_What the task asks_
Check each statement against the passage on supervisors and subordinates below, and please answer yes if it agrees or no if it does not, quoting the deciding words of the passage for each: (a) Employee engagement is a function of the subordinate worker. (b) In an autocratic culture, supervisors use metrics to drive conformity. (c) Supervisors are generally aware when they function in their autocratic belief-behavior systems.

_Document passage_
+ + + + +
Supervisor Truth: Organizational culture is determined by the belief-behavior systems of supervisors.

Subordinate Truth: In an autocratic culture, supervisors unconsciously create cultures of suffocation and status quo and mistakenly believe the opposite.

RULE: Supervisors’ Beliefs are Unconscious

Supervisor Truth: Engaged employees result in improved organizational performance, decreased employee sick leave, and lower workplace injuries.

Subordinate Truth: Employee engagement is not a function of the subordinate worker, but rather a function of each supervisor’s belief-behavior system.

RULE: Supervisors control and determine whether the workplace culture is one of engagement or conformity

Supervisor Truth: Employee burnout results in lower organizational performance, increased employee sick leave, and increased workplace injuries.

Subordinate Truth: Burnout is a result of suppressive workplace culture, which is a function of a supervisor’s autocratic belief-behavior system.

RULE: Burnout is a result of an autocratic workplace culture and can be prevented when supervisors learn how to function in their democratic belief-behavior systems

Supervisor Truth: The people doing the work have the knowledge needed to solve organizational problems.

Subordinate Truth: In an autocratic culture, the knowledge, insights, and experiences of subordinates are not valued nor sought out to understand and solve organizational problems.

RULE: Supervisors are generally unaware when they function in their autocratic belief-behavior systems

Supervisor Truth: Metrics are important in finding organizational knowledge gaps and performance gaps.

Subordinate Truth: In an autocratic culture, supervisors use metrics to drive conformity rather than learning.

RULE: It is not the tool itself but rather how a tool is used which determines if a supervisor is running a learning or conformity process

Supervisor Truth: When subordinates “speak out,” organizations can solve problems effectively.

Subordinate Truth: In an autocratic culture, it is safer and smarter for survival in the hierarchy for subordinate workers to avoid “speaking out.”
+ + + + +
_Given data_
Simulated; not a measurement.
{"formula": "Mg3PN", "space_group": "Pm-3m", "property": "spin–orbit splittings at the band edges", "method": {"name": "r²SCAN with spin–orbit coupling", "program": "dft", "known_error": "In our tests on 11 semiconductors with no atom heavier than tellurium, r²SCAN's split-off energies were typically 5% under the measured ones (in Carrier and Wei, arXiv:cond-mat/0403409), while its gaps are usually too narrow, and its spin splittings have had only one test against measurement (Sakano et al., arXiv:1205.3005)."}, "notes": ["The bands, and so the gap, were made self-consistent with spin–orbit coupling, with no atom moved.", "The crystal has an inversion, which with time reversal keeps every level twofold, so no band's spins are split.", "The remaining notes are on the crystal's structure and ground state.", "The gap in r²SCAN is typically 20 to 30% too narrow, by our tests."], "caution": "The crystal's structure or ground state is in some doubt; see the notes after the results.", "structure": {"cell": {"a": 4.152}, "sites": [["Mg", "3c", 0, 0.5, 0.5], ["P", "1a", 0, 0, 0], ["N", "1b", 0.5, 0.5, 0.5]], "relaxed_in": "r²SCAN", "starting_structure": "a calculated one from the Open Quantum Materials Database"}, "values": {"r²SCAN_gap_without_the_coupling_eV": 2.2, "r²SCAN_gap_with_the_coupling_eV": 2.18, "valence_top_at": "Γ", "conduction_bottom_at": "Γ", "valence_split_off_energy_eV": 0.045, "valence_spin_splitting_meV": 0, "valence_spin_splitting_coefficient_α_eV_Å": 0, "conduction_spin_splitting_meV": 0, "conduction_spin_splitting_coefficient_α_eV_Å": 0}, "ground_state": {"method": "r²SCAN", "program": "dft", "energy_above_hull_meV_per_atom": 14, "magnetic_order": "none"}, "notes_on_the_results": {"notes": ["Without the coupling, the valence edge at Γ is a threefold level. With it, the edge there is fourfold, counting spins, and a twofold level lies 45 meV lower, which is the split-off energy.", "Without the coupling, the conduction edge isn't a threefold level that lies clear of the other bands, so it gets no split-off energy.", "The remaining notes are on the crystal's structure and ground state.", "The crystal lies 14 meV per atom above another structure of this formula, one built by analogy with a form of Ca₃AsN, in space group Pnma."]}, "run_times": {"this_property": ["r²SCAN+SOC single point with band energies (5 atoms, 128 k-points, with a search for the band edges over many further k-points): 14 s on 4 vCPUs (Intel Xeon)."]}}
+ + + + +
_Response area_
(a) No: "Employee engagement is not a function of the subordinate worker, but rather a function of each supervisor’s belief-behavior system."
(b) Yes: "In an autocratic culture, supervisors use metrics to drive conformity rather than learning."
(c) No: "Supervisors are generally unaware when they function in their autocratic belief-behavior systems"